The management fee, meaning compensation for the fund’s managers and other costs associated with handling the fund’s assets, is one piece of the expense ratio of a fund. Some mutual funds also charge a 12b-1 fee. The money from this fee goes toward advertising and promoting the fund to investors and is also included in the mutual fund’s overall expense ratio.
Loads, fees that you pay when buying or selling shares, redemption fees, and some other costs are not included in the expense ratio. For example, a fund may have a 1% expense ratio and a 4% upfront load. That means you pay a 4% fee when buying shares and 1% of your invested assets each year.
Passive and Active Funds
Mutual funds and ETFs can be broken down into two broad categories: passively managed funds and actively managed funds.
Passively managed funds are those that don’t involve a lot of day-to-day changes or adjustments. Instead, they tend to focus on tracking a specific index.
👉 For Example
Actively managed funds are those where the managers attempt to beat the market by finding undervalued stocks and those that are expected to rise significantly in value. These funds often employ teams of analysts and researchers and make more frequent trades.
Because they require more research and analysis, actively managed mutual funds tend to have much higher expense ratios than passively managed funds. In 2020, the average actively managed fund has an expense ratio of 0.62% compared to 0.12% for a passively managed fund.
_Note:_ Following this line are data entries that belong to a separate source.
Within DFT (PBEsol), tetragonal HfTiCo2Pd2In2 (space group P4/nmm) (2/2 SL) is found to have a net magnetic moment μ of 0.2 μB per atom.

Within DFT (LDA), tetragonal Ti3Au (space group P4/mmm) is found to have a N(E) within ~0.4 eV of EF of 1.026 states/eV per atom.

Within DFT (LDA), triclinic InHS (space group P-1) (remark: doubtful: it includes the strain energy of another functional's geometry) is found to have a formation energy of -0.4 eV per atom.

Lu2NiIrAl4 (space group C2/m) (2 + 2 superlattice) was studied in MACE-MPA-0 (machine-learned potential), where its isotropic shear modulus μ (Hill approximation) equals 52.19 GPa, its polycrystalline Young's modulus (Hill) equals 134.2 GPa, its Poisson's ratio (Hill) equals 0.286, its polycrystalline longitudinal sound velocity equals 4.564 km s⁻¹, its vt (polycrystal) equals 2.498 km s⁻¹ and its elastic Debye temperature θD equals 318.9 K.

tetragonal YScAu2Cd2 (space group P4/mmm) (1/1 SL) was studied in OFR2, where its N(E) within ~0.4 eV of EF equals 0.432 states/eV per atom.

Within DFT (r2SCAN), ReSTe (space group F-43m) is found to have an a-axis lattice constant of 10.14 Å, a crystallographic density Dx of 8.823 g/cm³, an average distance from each atom to its closest neighbor of 2.497 Å and an avg. distance from Te to its 3 NNs of 2.818 Å. When it is measured, a = 10.057 Å (diffraction).

tetragonal FeCo4ZnGa2 (space group P4/mmm) was studied in SevenNet-l3i5 (machine-learned potential), where its atomic volume equals 12 A^3/atom.

rhombohedral Hf2Au2InGa (space group R3m) (1/1 SL) was studied in DFT (r2SCAN), where its average electron effective mass equals 0.39 mₑ.

Within PET-OMat-S (machine-learned potential), orthorhombic Mg5Cd5Y2 (space group Pmma) (2/2 SL) is found to have an isotropic shear modulus μ (Hill approximation) of 16.41 GPa, a polycrystalline Young's modulus (Hill) of 43.51 GPa, a Poisson's ratio (Hill) of 0.326, a polycrystalline longitudinal sound velocity of 3.559 km s⁻¹, a vt (polycrystal) of 1.810 km s⁻¹ and an elastic Debye temperature θD of 210.0 K.

K2ScInO4 (space group P-6m2) (2 + 2 superlattice) was studied in SevenNet-0 (machine-learned potential), where its isotropic shear modulus μ (Hill approximation) equals 47.10 GPa, its polycrystalline Young's modulus (Hill) equals 120.6 GPa, its Poisson's ratio (Hill) equals 0.280, its polycrystalline longitudinal sound velocity equals 5.989 km s⁻¹, its vt (polycrystal) equals 3.309 km s⁻¹ and its elastic Debye temperature θD equals 449.4 K.

An atomically thin sheet of Sb2SSe2 (2L, θ = 180°, Se atop S) was studied in DFT (LDA), where its electron affinity (EA) equals 4.9 eV.

cubic Li2YAg (space group F-43m) was studied in DFT (r2SCAN), where its formation energy equals 0.0 eV per atom.

tetragonal HfSb2 (space group P4/nmm) was studied in PET-MAD-S 1.6 (machine-learned potential), where its formation energy equals -0.4 eV per atom.

tetragonal GeSeS (space group P-4m2) (2/2 SL) was studied in PET-OMat-S+D3(BJ) (machine-learned potential), where its isotropic shear modulus μ (Hill approximation) equals 20.01 GPa, its polycrystalline Young's modulus (Hill) equals 51.57 GPa, its highest zone-center phonon frequency of the computed cell equals 416.2 cm^-1 and its Poisson's ratio (Hill) equals 0.288.

orthorhombic ZrHfSi2 (space group Pmn21) was studied in DFT (r2SCAN), where its crystallographic density Dx equals 7.835 g/cm³, its average distance from each atom to its closest neighbor equals 2.588 Å, its a-axis lattice constant equals 3.782 Å, its b lattice parameter equals 6.934 Å, its lattice constant c equals 5.268 Å and its avg. distance from Hf to its 7 NNs equals 2.756 Å.

hexagonal HfZrCSe (space group P-6m2) was studied in PET-OMAD-S (machine-learned potential), where its isotropic shear modulus μ (Hill approximation) equals 106.1 GPa, its polycrystalline Young's modulus (Hill) equals 259.4 GPa, its stiffness matrix element C11 equals 267.8 GPa, its stiffness matrix element C12 equals 83.95 GPa, its stiffness matrix element C13 equals 99.96 GPa and its stiffness matrix element C33 equals 300.8 GPa.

DFT results

harmonic transition-state theory on RPBE//rev-vdW-DF2 run on surface reaction SiH3Br_ads → SiH2Br_ads + H_ads on single-crystal Mo(111) (remark: it probably has a faster way to split) finished: log10 of the forward rate constant in s⁻¹ (200 °C) = 12.8, log10 of the forward rate constant in s⁻¹ (300 °C) = 12.8, log10 of the forward rate constant in s⁻¹ (400 °C) = 12.9, log10 of the backward rate constant in s⁻¹ (300 °C, per site at unit coverages) = 6.6, log10 of the reaction probability per collision from the gas (300 °C) = 0.0
harmonic transition-state theory on r²SCAN+rVV10//rev-vdW-DF2 run on EtCp(ads) → cyclo[C(CHCH3)CHCHCHCH](ads) + H(ads) on Ru(10-11) (remark: the same calculation in rev-vdW-DF2 missed its lab check on barriers) finished: log10 of the forward rate constant in s⁻¹ (200 °C) = 13.0, log10 of the forward rate constant in s⁻¹ (300 °C) = 13.1, log10 of the forward rate constant in s⁻¹ (400 °C) = 13.1, log10 of the backward rate constant in s⁻¹ (300 °C, per site at unit coverages) = 5.9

DFT results

compound  space group  functional  maximum refractive index over all polarization directions at a wavelength of 532 nm
monoclinic HfSnO4  P2/c, monoclinic  r2SCAN with the gap of HSE06, with independent particles  2.05
Y2Si3O3N4 melilite  -  r2SCAN with the gap of HSE06, with independent particles  2.04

Computed values

Compound & Symmetry & Method & Remark & Theoretical E$_{gap}$ [eV] \\
\hline
monoclinic NpBr$_{6}$Cl & C2/m, no. 12 & HSE06 hybrid DFT & - & 1.66 \\
monoclinic CuNiI$_{4}$ & C2, no. 5 & HSE06 hybrid DFT & - & 1.01 \\
PrWN3 & R3c & HSE06 hybrid DFT & 4f levels left out & 2.17 \\
Mg14NiCrO16 & Pmmm & r²SCAN+U & - & 1.16 \\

[r²SCAN+U] NaCoO2 [P63/mmc], temperature: 300: r2SCAN+U BTE phonon MFP at 50% thermal conductivity accumulation at 300 K = 42.8 nm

Simulation summary

We ran rev-vdW-DF2//r2SCAN+rVV10 on the etch step *Re + *F → ReF(g) (the Re is an adatom, and takes F from the terrace) on Re(0001) with 1.0 F/nm² on the terrace (1.05 nm² cell) (remark: not checked against measurements) and found that its reaction energy excluding product desorption is -1.04 eV. When Ta(NH₂)I₂(ads) → TaI₂(ads) + NH₂(ads) on ε-TaN(101̄1) (N termination) is calculated with harmonic transition-state theory on optB88-vdW//rev-vdW-DF2 (remark: the same calculation in rev-vdW-DF2 missed its lab check on barriers), the 200 °C forward rate constant, log10(k/s⁻¹) is 5.3, the 300 °C forward rate constant, log10(k/s⁻¹) is 6.6, the 400 °C forward rate constant, log10(k/s⁻¹) is 7.6 and the log10(k_rev/s⁻¹) at 300 °C, per site at unit coverages is 4.0. When Au on Si's site next to interstitial F in diamond cubic Si (Fd-3m) (charge +1, Cs but nearly C3v symmetry) is calculated with RPBE at r2SCAN's lattice (remark: further local modes may be missing), the defect bond length d_F-Si from a single-k-point calculation in the 64-site supercell is 1.642 Å. We ran RPBE//r2SCAN+rVV10 on the reaction MoCl5 → MoCl4* + Cl* (dissociative adsorption) on bare TiN(100) surface (1.16 nm² cell) (remark: r2SCAN+rVV10 missed its lab check on barriers; its electronic state is in doubt) and found that its activation barrier relative to the adsorbed state is 0.89 eV, its transition state energy with respect to the isolated reactants is -2.97 eV and its activation energy for the back reaction is 1.00 eV. When the dissociation of Ir(C₂H₄)⁻ into Ir⁻ and C₂H₄ in the gas phase is calculated with ωB97M-V//ωB97X-D3(BJ) (remark: not checked against measurements; unsure, as CCSD(T) disagrees; a ground state's spin is unsure; spin-contaminated), the E_diss at 0 K is 0.99 eV. When single Y atom on freestanding 1H-phase MoS₂ monolayer with both S atoms removed from each of two neighbouring columns (where it lands, in a periodic sheet of 77 atoms) is calculated with HSE06+rVV10 on r2SCAN+rVV10 geometries, the highest occupied level relative to vacuum on the atom side is -5.26 eV and the LUMO energy referenced to vacuum at the atom-bearing face is -4.52 eV. We ran r2SCAN+rVV10 on the reaction Mo(cht)(CO)3 → Mo(cht)(CO)2* + CO* (Mo(cht)(CO)3 = tricarbonyl(cycloheptatriene)molybdenum) at a full inhibitor layer of 3-hexyne (bound by hexyne → C6H9* + ½ H2; 3.3 per nm²) on clean Mo(110) (1.54 nm² cell) (remark: not checked against measurements) and found that its E(adsorbed products) − E(separated reactants) is -0.44 eV. We ran r2SCAN on a Zn atom (bonded to 4 O at 1.94 to 2.09 Å) in amorphous In-Ga-Zn-O (In:Ga:Zn = 1:1:2) (defect-free, quenched sample 6) (remark: such values missed their lab check; a learned potential made the glass; the sign means little, as η is near 1) and found that its ⁶⁷Zn quadrupole coupling C_Q (eQV_zz/h) is -9.2 MHz and its asymmetry parameter of the nuclear quadrupole interaction is 0.95. When one Sn atom on free-standing graphene with a divacancy whose 4 rim atoms each carry one H (where it lands, in a periodic sheet of 74 atoms) is calculated with r2SCAN+rVV10, the work function on the side with the atom is 3.97 eV. When carbon replacing silicon (C_Si) in β-Si₃N₄ (P6₃/m) (charge -1, spin 1/2, about C1 symmetry, nucleus: N with 1 C at 1.44 Å and 2 Si at 1.75 to 1.76 Å, 1.44 Å from the atom with the most spin) is calculated with PBEsol on HSE06 geometries (remark: this charge is never the stable one), the isotropic part of the nitrogen-14 hyperfine tensor is -3.61 MHz, the ¹⁴N dipolar HFCC A_dip (A∥ = A_iso + 2A_dip) is 2.85 MHz, the e²Qq/h (¹⁴N) is -3.15 MHz and the integrated spin magnetization in the atom's Voronoi volume is 0.064 electrons. When Ca/Zr co-doped rocksalt AlN with 25% Ca and 25% Zr on the cation sites (stress-free, one quasi-random Al24Ca12Zr12N48 cell) is calculated with PBEsol (remark: not checked against measurements), the a lattice parameter is 4.454 Å. We ran HSE06 on a silicon vacancy (V_Si) in the vicinity of the Si(001)-Si₃N₄ interface (2.5 Å into the Si from interface 2, at a site bonded to 4 Si) (remark: one site in one model; one charge is only metastable; includes a wider rearrangement of the stack; not converged with the cell's size; this method missed its lab check) and found that its defect level for the vertical transition from charge 0 to -1, measured from the silicon valence band edge is 1.30 eV, its E(q = -1, geometry of q = 0) − E(q = -1, relaxed geometry) is 0.16 eV, its defect level for the vertical transition from charge -1 to 0, measured from the silicon valence band edge is 0.87 eV, its E(q = 0, geometry of q = -1) − E(q = 0, relaxed geometry) is 0.27 eV and its ΔQ (0/-1) is 1.3 amu^½ Å. We ran HSE06 on the copper interstitial (Cuᵢ) in corundum (Al₂O₃) (charge +2, spin 1/2, about Ci symmetry, nucleus: O with 4 Al at 1.84 to 2.00 Å, 4.61 Å from the atom with the most spin, mean of 4 alike) and found that its principal component of A(¹⁷O) with the smallest absolute value is -0.46 MHz, its ¹⁷O HFC principal value Aii (second largest in magnitude) is -0.46 MHz, its principal component of A(¹⁷O) with the largest absolute value is -1.95 MHz and its core-polarization contribution to the ¹⁷O isotropic hyperfine coupling constant is 0.30 MHz. We ran PBEsol ΔSCF on HSE06 geometries on an O atom (bonded to 3 Al at 1.74 to 1.88 Å; 2.7 Å from the defect's centre; 2.9 Å into the amorphous Al2O3 from the interface at the Ga face (0001) of GaN) at an O vacancy (charge 0; 4.8 Å into the amorphous Al2O3 from the interface at the Ga face (0001) of GaN) in a stack of Al₂O₃/GaN(0001) (remark: atoms' shifts narrowly missed their lab check; one small model of the interface; the glass has partly ordered) and found that its O 1s core-electron binding energy shift (ΔCEBE), zeroed at the interior average of the amorphous Al₂O₃ film without the defect is -0.87 eV, its initial-state component of the O 1s binding-energy shift, referenced to the average peak position inside the pristine a-Al₂O₃ is -0.70 eV and its total minus initial-state O 1s BE shift, both measured from the mean line inside the amorphous Al₂O₃ with the defect absent is -0.17 eV. We ran scalar-relativistic MP2 on a free pair of neutral helium and hafnium atoms (lowest electronic state found, head-on collision, by centre-of-mass energy) (remark: not checked against measurements) and found that its r_min(E = 300 eV) is 0.4666 Å, its r_min(E = 1000 eV) is 0.2947 Å and its r_min(E = 3000 eV) is 0.1816 Å. When the reaction O-H* + Ru(EtCp)2 → O-Ru(EtCp)* + EtCpH (Ru(EtCp)2 = bis(ethylcyclopentadienyl)ruthenium) at a full inhibitor layer of (dimethylamino)trimethylsilane (bound by SiMe3(NMe2) + H* → SiC3H9* + C2H7N; 2.7 per nm²) on model native oxide of W: a-WO₃, 4.1 OH nm⁻² (1.46 nm² cell, gas at 10 Pa) is calculated with transition-state theory on r2SCAN+rVV10 (remark: not checked against measurements; a higher saddle may lie on the way; an unconfirmed saddle; one patch of a glass that a learned potential made; with estimated vibrations), the Arrhenius activation energy at 250 °C, relative to the adsorbed state is 3.42 eV, the base-10 logarithm of the Arrhenius A factor for reaction from the adsorbed precursor state in s⁻¹ at 250 °C is 13.2, the base-10 logarithm of the unimolecular rate constant from the adsorbed state in s⁻¹ at 250 °C is -19.8, the decadic logarithm of the reverse reaction rate constant, k in s⁻¹, at 250 °C is 10.9 and the log10 of the reaction probability at 250 °C is -32.7. When substitutional chromium (Cr_Ge) in Ge-I (charge -1, 3 unpaired electrons, no free-carrier scattering, 1e20 defects/cm³) is calculated with PBEsol (partly with r2SCAN force constants) + T-matrix and Boltzmann transport (remark: the same calculation in r2SCAN missed its lab check on dopants that give free carriers; leaves out scattering by the defect's spin or reorientation; from a small supercell, whose images affect the defect strongly; the host's gap nearly or wholly closes in this functional), the mean phonon-defect scattering rate at 0.5 THz (mass perturbation only) is 0.0011 ns⁻¹, the mean phonon-defect scattering rate at 1 THz (mass perturbation only) is 0.020 ns⁻¹, the mean phonon-defect scattering rate at 1.5 THz (mass perturbation only) is 0.17 ns⁻¹, the mean phonon-defect scattering rate at 2 THz (mass perturbation only) is 1.3 ns⁻¹, the mean phonon-defect scattering rate at 3 THz (mass perturbation only) is 3.6 ns⁻¹ and the mean phonon-defect scattering rate at 4 THz (mass perturbation only) is 0.77 ns⁻¹. We ran ωB97X-D3(BJ) on gaseous SiMeCl3⁻ (doublet, anion of: trichloro(methyl)silane) and found that its Si–C distance is 1.886 Å, its length of the shortest bond between central Si and ligand Cl is 2.125 Å, its longest centre–ligand distance r_max(Si–Cl) is 2.284 Å, its smallest angle between Si–C and Si–Cl bonds at the same Si atom is 96 deg, its widest C–Si–Cl angle is 104 deg and its smallest chlorine–silicon–chlorine angle is 98 deg. When CH₂CCH₂(ads) → CH₂CCH(ads) + H(ads) on the Ir(211) surface is calculated with rev-vdW-DF2 (remark: this method missed its lab check), the intrinsic activation energy of the surface step, from the adsorbed reactant is 0.55 eV and the transition-state level on the energy profile, with the gas-phase reactant as zero is -2.46 eV. We ran PBEsol on NbReSi (Ima2) (r2SCAN structure, axes c < a < b) and found that its ballistic conductance per unit area across the (001) plane is 0.187 ×10¹⁵ S/m², its ballistic conductance per unit area across the (100) plane is 0.250 ×10¹⁵ S/m², its ballistic conductance per unit area across the (010) plane is 0.214 ×10¹⁵ S/m², its ballistic conductance per unit area across the (110) plane is 0.243 ×10¹⁵ S/m², its ballistic conductance per unit area across the (101) plane is 0.231 ×10¹⁵ S/m² and its ballistic conductance per unit area across the (011) plane is 0.199 ×10¹⁵ S/m². When the third transition state in the aqueous cleavage of the Zr-O bond of Zr(OH)3-OSi(OH)3 (a cluster model of a silicate of Zr) by HF (3 further explicit waters, etchant at 1 mol/L, a path on which the metal first binds the new group; at this point: Zr-O breaks) is calculated with B3LYP-D4/C-PCM, the Zr–O(leaving group) distance is 3.149 Å and the imaginary frequency magnitude is 76 1/cm. We ran PBE0-D3(BJ) on the gas-phase reaction MnH(CO)5 → Mn(CO)5 + H and found that its R(Mn-H_LG) in the reactant, LG = leaving group is 1.561 Å, its total Mayer-Wiberg bond order to the leaving ligand is 0.48, its relaxed bond force constant k_relaxed for the bond that dissociates is 208 N/m, its Bader charge of the leaving ligand in the reactant is -0.19 e and its non-ZPE-corrected dissociation energy to fragments in their unrelaxed geometries is 283 kJ/mol. We ran ωB97M-V//ωB97X-D3(BJ) on the electron-attachment-induced cleavage of vapor-phase AsO(OH) into neutral As(OH) and the atomic oxygen anion (remark: not checked against measurements) and found that its thermochemical threshold at 0 K is 4.09 eV. When HfCo₃B₂ (P6/mmm) (r2SCAN structure) is calculated with LAK (remark: the lattice has imaginary phonons at 295 K in one or more functionals), the (ρ₀λ)_a, constant mean free path is 23.9 ×10⁻¹⁶ Ω m², the product of bulk resistivity and electron mean free path for current along c, with constant mean free path is 5.96 ×10⁻¹⁶ Ω m² and the ρλ product (constant mean free path, from the direction-averaged conductivity) is 11.9 ×10⁻¹⁶ Ω m².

When comparing funds, it’s important to know whether they use an active or passive strategy to understand where the expense ratio is coming from.
Why It Matters
Expense ratios are incredibly important for investors to understand. Fees play a big role in overall returns, and even a small difference in fees can have a massive impact in the long run.
👉 For Example
Let’s use the average expense ratios for active and passive funds. Imagine that you want to save for retirement and start investing $5,000 each year starting at age 25. You plan to start drawing from your savings at age 65, giving your investments 40 years to grow.
If you invest in a passively managed fund that returns 10% before fees each year and charges an expense ratio of 0.12%, you will wind up with $2,570,248.54, having paid $90,306.79 in fees overall.
If you invest in an actively managed fund producing the same returns before fees but charging 0.62%, you will retire with $2,227,052.44, having paid $433,502.89. The higher expense ratio would cost you about $343,000 over the 40 years you spent investing.
Even a .1% difference in expense ratio in this scenario would cost about $70,000, nearly $2,000 per year.
This is why keeping an eye on expense ratios is so important. Small differences can compound into major differences in long-term returns. For a higher-cost fund to be worth investing in, it must consistently outperform a lower-cost fund.
Finding funds that outperform can be quite difficult. Only about a quarter of actively managed funds manage to beat the S&P 500 index over the course of a decade, and funds that can repeat that feat consistently are even rarer.
Understanding expense ratios is crucial when investing in mutual funds. Paying a small fee for investing in a mutual fund is generally worth doing. They make it easy to build diversified portfolios, even if you only have a small amount to invest. However, high fees can significantly eat into your returns, so looking for low-cost, passively managed funds is a popular strategy for keeping costs low.